FAO and WFP say the crisis has led to widespread population displacement, loss of food stocks and disruption to trade and migration routes that are pushing millions more into hunger.
“Before mid-December, there was every indication that South Sudan had taken a step forward on food security, but the crisis is taking the country three steps backward instead,” said WFP Country Director Chris Nikoi. “Displacements caused by the conflict have left many people needing urgent food assistance.”
The states most affected by the conflict, namely Jonglei, Upper Nile and Unity, were also the most food insecure prior to the conflict, the agencies said. Compared to the rest of the country, those three states had higher levels of severe food insecurity, the highest cereal deficits in the country and very high dependency on markets for staple food.
“The livelihood systems in these states are diversified, with crops contributing only a portion of annual food needs,” said Dr. Sue Lautze, FAO’s Head of Office in South Sudan. “What is worrying now is the impact of the conflict on not only crops but also livestock, fishing and trading,” Lautze added.
Continuing insecurity is affecting trade routes through which food supplies are brought to other wider areas of South Sudan. The disruption in food supplies is taking place as households exhaust their stocks and enter the period when dependency on markets for food supplies becomes greater, the report said.
Significant delays caused by conflict will also have a serious impact on the ability of households to produce food for the next planting season. Continued unrest is disrupting the coming agricultural season as planting activities need to start across the country from mid-March to mid-June.
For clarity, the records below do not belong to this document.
Relaxed structures: CdCl2

A second layer was laid on a sheet of CdCl2, in different stackings. The atoms and the in-plane lattice relaxed, and the threefold axis kept the layers from sliding.

A sheet of CdCl2, relaxed in r2SCAN+D3(BJ) (VASP):
3
Lattice="3.828 0 0 -1.914 3.3152 0 0 0 15.8968" pbc="T T F"
Cl 0 2.21 6.495
Cd 0 0 7.948
Cl 1.914 1.105 9.401

A sheet of CdCl2, relaxed in rev-vdW-DF2 (Quantum ESPRESSO):
3
Lattice="3.8553 0 0 -1.9277 3.3388 0 0 0 15.8968" pbc="T T F"
Cl 0 2.226 6.493
Cd 0 0 7.948
Cl 1.928 1.113 9.404

A sheet of CdCl2, relaxed in LDA (VASP):
3
Lattice="3.7622 0 0 -1.8811 3.2581 0 0 0 15.8968" pbc="T T F"
Cl 0 2.172 6.518
Cd 0 0 7.948
Cl 1.881 1.086 9.379

A sheet of CdCl2, two layers, parallel, Cl over Cd, relaxed in r2SCAN+D3(BJ) (VASP):
6
Lattice="3.8313 0 0 -1.9156 3.318 0 0 0 21.8236" pbc="T T F"
Cl 1.916 1.106 6.519
Cd 0 2.212 7.97
Cl 0 0 9.415
Cl 0 2.212 12.409
Cd 0 0 13.853
Cl 1.916 1.106 15.305

A sheet of CdCl2, two layers, parallel, Cl over Cd, relaxed in rev-vdW-DF2 (Quantum ESPRESSO):
6
Lattice="3.8588 0 0 -1.9294 3.3419 0 0 0 21.8236" pbc="T T F"
Cl 1.929 1.114 6.516
Cd 0 2.228 7.97
Cl 0 0 9.421
Cl 0 2.228 12.402
Cd 0 0 13.854
Cl 1.929 1.114 15.308

A sheet of CdCl2, two layers, parallel, Cl over Cd, relaxed in LDA (VASP):
6
Lattice="3.768 0 0 -1.884 3.2632 0 0 0 21.8236" pbc="T T F"
Cl 1.884 1.088 6.632
Cd 0 2.175 8.059
Cl 0 0 9.487
Cl 0 2.175 12.337
Cd 0 0 13.764
Cl 1.884 1.088 15.191

A sheet of CdCl2, two layers, parallel, Cl over Cl, relaxed in r2SCAN+D3(BJ) (VASP):
6
Lattice="3.8252 0 0 -1.9126 3.3127 0 0 0 22.5236" pbc="T T F"
Cl 1.913 1.104 6.537
Cd 0 2.208 7.991
Cl 0 0 9.443
Cl 0 0 13.081
Cd 1.913 1.104 14.532
Cl 0 2.208 15.986

A sheet of CdCl2, two layers, parallel, Cl over Cl, relaxed in rev-vdW-DF2 (Quantum ESPRESSO):
6
Lattice="3.8511 0 0 -1.9256 3.3352 0 0 0 22.5236" pbc="T T F"
Cl 1.926 1.112 6.537
Cd 0 2.223 7.996
Cl 0 0 9.453
Cl 0 0 13.07
Cd 1.926 1.112 14.528
Cl 0 2.223 15.986

A sheet of CdCl2, two layers, parallel, Cl over Cl, relaxed in LDA (VASP):
6
Lattice="3.7621 0 0 -1.8811 3.2581 0 0 0 22.5236" pbc="T T F"
Cl 1.881 1.086 6.65
Cd 0 2.172 8.081
Cl 0 0 9.512
Cl 0 0 13.011
Cd 1.881 1.086 14.443
Cl 0 2.172 15.873

A sheet of CdCl2, two layers, turned 180°, Cl over Cd, relaxed in r2SCAN+D3(BJ) (VASP):
6
Lattice="3.8305 0 0 -1.9153 3.3173 0 0 0 21.8236" pbc="T T F"
Cl 1.915 1.106 6.519
Cd 0 2.212 7.97
Cl 0 0 9.416
Cl 0 2.212 12.407
Cd 1.915 1.106 13.854
Cl 0 0 15.305

A sheet of CdCl2, two layers, turned 180°, Cl over Cd, relaxed in rev-vdW-DF2 (Quantum ESPRESSO):
6
Lattice="3.8587 0 0 -1.9293 3.3417 0 0 0 21.8236" pbc="T T F"
Cl 1.929 1.114 6.524
Cd 0 2.228 7.979
Cl 0 0 9.431
Cl 0 2.228 12.393
Cd 1.929 1.114 13.845
Cl 0 0 15.299

A sheet of CdCl2, two layers, turned 180°, Cl over Cd, relaxed in LDA (VASP):
6
Lattice="3.7676 0 0 -1.8838 3.2628 0 0 0 21.8236" pbc="T T F"
Cl 1.884 1.088 6.637
Cd 0 2.175 8.065
Cl 0 0 9.493
Cl 0 2.175 12.331
Cd 1.884 1.088 13.759
Cl 0 0 15.186

A sheet of CdCl2, two layers, turned 180°, Cl over Cl, relaxed in r2SCAN+D3(BJ) (VASP):
6
Lattice="3.8253 0 0 -1.9126 3.3128 0 0 0 22.5236" pbc="T T F"
Cl 1.913 1.104 6.539
Cd 0 2.209 7.993
Cl 0 0 9.444
Cl 0 0 13.08
Cd 0 2.209 14.531
Cl 1.913 1.104 15.985

A sheet of CdCl2, two layers, turned 180°, Cl over Cl, relaxed in rev-vdW-DF2 (Quantum ESPRESSO):
6
Lattice="3.8513 0 0 -1.9257 3.3353 0 0 0 22.5236" pbc="T T F"
Cl 1.926 1.112 6.538
Cd 0 2.224 7.996
Cl 0 0 9.453
Cl 0 0 13.07
Cd 0 2.224 14.528
Cl 1.926 1.112 15.986

A sheet of CdCl2, two layers, turned 180°, Cl over Cl, relaxed in LDA (VASP):
6
Lattice="3.7609 0 0 -1.8805 3.2571 0 0 0 22.5236" pbc="T T F"
Cl 1.88 1.086 6.617
Cd 0 2.171 8.048
Cl 0 0 9.481
Cl 0 0 13.042
Cd 0 2.171 14.475
Cl 1.88 1.086 15.907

The agencies’ concerns are outlined in a recently released report called the FAO-WFP Crop and Food Security Assessment Mission to South Sudan (CFSAM), conducted every year by the two UN agencies and the country’s Ministry of Agriculture. The CFSAM is an important tool in assessing South Sudan’s agricultural production and food availability. The CFSAM team, working in collaboration with the Government, collected data for the annual assessment in October and November. At the time, food insecurity was at its lowest in five years due to a sequence of two good harvests coupled with lower market prices for staple foods. The percentage of people with inadequate food consumption had declined to 33 percent in October 2013, compared to 40 percent at the same time in 2012.
After the outbreak of conflict, the CFSAM team re-analyzed the results of the study to estimate the impact that the crisis would have on South Sudan’s overall food security. The report warns that, because of the ongoing crisis, an additional two million people or more are likely to experience significant food scarcity in 2014. The number of people in “crisis” and “emergency” food security conditions is estimated to have more than tripled. More than one million people are now estimated to be in “emergency” food security phase as opposed to none prior to the conflict.
WFP is expanding its operations in South Sudan to provide food assistance for 2.5 million conflict-affected and food-insecure people, and is deploying mobile distribution teams to reach remote areas. WFP urgently requires US$432 million to meet immediate needs and to preposition food stocks in secure sites where possible before the rainy season renders much of the country inaccessible. In states not directly affected by the conflict, WFP continues its efforts to use food assistance to strengthen resilience and livelihoods through community-level asset creation and support for nutrition and education. WFP relies entirely on voluntary funding, and is appealing for urgent contributions.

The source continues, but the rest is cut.